WORK ORDER
Going down the data below, set down exactly the line with "K 3.88 eV |" and each line after it through the line with "136.2 kJ mol⁻¹ |"; no other lines.

RECORDS FOR THE EXERCISE
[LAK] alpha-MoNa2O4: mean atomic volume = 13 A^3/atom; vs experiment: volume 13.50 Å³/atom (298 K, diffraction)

...

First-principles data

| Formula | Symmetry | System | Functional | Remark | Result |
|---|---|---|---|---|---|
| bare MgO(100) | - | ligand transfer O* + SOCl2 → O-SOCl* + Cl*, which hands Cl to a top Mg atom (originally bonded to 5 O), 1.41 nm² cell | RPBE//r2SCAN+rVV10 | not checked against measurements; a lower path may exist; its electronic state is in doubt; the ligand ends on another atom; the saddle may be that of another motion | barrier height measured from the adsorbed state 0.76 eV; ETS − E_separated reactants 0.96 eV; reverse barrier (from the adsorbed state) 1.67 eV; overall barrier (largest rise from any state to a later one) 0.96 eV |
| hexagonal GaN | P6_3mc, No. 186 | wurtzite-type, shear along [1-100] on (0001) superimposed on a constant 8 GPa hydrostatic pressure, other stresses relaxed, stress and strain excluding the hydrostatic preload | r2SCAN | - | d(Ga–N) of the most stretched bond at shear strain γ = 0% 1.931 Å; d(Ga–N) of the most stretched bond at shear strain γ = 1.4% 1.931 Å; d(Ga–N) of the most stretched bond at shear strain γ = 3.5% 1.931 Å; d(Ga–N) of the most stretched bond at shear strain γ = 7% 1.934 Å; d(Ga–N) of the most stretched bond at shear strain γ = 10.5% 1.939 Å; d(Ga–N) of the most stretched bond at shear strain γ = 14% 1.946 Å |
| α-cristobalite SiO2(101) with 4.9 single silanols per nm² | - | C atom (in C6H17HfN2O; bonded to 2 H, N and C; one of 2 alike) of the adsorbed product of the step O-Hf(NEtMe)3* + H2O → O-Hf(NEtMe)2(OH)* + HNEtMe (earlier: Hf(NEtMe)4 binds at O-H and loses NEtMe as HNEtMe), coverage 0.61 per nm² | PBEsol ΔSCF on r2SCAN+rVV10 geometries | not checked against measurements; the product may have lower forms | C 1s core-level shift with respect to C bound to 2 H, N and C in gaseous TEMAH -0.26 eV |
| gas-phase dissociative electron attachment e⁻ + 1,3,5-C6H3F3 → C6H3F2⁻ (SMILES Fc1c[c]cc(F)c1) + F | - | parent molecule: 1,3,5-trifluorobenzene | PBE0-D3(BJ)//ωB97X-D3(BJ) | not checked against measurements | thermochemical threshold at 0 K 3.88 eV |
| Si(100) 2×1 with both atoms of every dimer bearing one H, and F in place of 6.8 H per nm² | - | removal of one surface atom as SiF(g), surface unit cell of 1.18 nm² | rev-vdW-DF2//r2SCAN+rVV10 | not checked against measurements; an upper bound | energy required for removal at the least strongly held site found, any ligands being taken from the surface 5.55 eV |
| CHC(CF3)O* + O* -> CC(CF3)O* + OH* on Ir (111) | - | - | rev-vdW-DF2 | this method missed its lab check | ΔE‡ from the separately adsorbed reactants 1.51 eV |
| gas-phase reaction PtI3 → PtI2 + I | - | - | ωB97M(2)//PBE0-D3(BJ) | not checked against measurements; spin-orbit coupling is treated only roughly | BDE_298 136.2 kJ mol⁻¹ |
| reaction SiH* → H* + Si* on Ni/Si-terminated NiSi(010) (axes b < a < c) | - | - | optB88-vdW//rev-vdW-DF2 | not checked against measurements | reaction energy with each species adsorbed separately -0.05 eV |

==

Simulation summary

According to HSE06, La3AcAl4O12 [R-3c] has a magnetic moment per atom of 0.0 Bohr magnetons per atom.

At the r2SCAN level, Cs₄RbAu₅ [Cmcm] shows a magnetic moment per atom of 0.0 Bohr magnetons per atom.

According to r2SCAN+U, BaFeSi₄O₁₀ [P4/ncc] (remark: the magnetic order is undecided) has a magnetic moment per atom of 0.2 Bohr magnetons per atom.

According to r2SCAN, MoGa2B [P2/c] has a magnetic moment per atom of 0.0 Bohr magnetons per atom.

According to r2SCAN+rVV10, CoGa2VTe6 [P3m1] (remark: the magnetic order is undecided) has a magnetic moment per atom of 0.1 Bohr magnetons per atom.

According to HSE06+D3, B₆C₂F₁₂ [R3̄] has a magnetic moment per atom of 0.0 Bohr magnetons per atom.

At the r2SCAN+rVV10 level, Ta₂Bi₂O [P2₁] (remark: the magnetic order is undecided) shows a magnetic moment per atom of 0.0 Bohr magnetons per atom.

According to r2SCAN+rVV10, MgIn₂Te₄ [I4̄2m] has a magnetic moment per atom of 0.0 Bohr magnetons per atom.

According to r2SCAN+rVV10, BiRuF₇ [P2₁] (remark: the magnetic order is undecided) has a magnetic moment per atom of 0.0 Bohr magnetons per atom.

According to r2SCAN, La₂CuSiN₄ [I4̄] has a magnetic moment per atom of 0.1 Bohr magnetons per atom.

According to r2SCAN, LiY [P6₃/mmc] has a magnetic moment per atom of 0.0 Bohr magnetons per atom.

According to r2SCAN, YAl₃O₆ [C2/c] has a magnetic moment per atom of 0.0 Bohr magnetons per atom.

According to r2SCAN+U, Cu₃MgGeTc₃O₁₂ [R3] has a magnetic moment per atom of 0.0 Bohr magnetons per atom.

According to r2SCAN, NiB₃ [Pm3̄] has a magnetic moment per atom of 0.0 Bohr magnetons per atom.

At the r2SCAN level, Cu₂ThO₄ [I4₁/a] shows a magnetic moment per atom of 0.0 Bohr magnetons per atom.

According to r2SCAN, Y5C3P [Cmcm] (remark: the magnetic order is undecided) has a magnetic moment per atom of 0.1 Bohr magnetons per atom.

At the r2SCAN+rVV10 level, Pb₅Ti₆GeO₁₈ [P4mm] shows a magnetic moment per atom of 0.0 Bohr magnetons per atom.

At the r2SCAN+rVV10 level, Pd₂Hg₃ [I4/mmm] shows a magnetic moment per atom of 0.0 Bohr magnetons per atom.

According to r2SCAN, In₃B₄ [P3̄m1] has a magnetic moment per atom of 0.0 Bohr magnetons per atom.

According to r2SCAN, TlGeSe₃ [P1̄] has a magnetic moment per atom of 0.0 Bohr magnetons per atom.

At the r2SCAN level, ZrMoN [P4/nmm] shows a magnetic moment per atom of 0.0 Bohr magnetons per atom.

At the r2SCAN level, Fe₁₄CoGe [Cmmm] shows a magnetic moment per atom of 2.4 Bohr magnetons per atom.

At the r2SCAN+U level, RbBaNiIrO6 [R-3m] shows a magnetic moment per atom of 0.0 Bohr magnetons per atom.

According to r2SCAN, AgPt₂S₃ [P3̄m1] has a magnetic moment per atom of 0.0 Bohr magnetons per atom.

ANSWER TO THIS EXERCISE
| gas-phase dissociative electron attachment e⁻ + 1,3,5-C6H3F3 → C6H3F2⁻ (SMILES Fc1c[c]cc(F)c1) + F | - | parent molecule: 1,3,5-trifluorobenzene | PBE0-D3(BJ)//ωB97X-D3(BJ) | not checked against measurements | thermochemical threshold at 0 K 3.88 eV |
| Si(100) 2×1 with both atoms of every dimer bearing one H, and F in place of 6.8 H per nm² | - | removal of one surface atom as SiF(g), surface unit cell of 1.18 nm² | rev-vdW-DF2//r2SCAN+rVV10 | not checked against measurements; an upper bound | energy required for removal at the least strongly held site found, any ligands being taken from the surface 5.55 eV |
| CHC(CF3)O* + O* -> CC(CF3)O* + OH* on Ir (111) | - | - | rev-vdW-DF2 | this method missed its lab check | ΔE‡ from the separately adsorbed reactants 1.51 eV |
| gas-phase reaction PtI3 → PtI2 + I | - | - | ωB97M(2)//PBE0-D3(BJ) | not checked against measurements; spin-orbit coupling is treated only roughly | BDE_298 136.2 kJ mol⁻¹ |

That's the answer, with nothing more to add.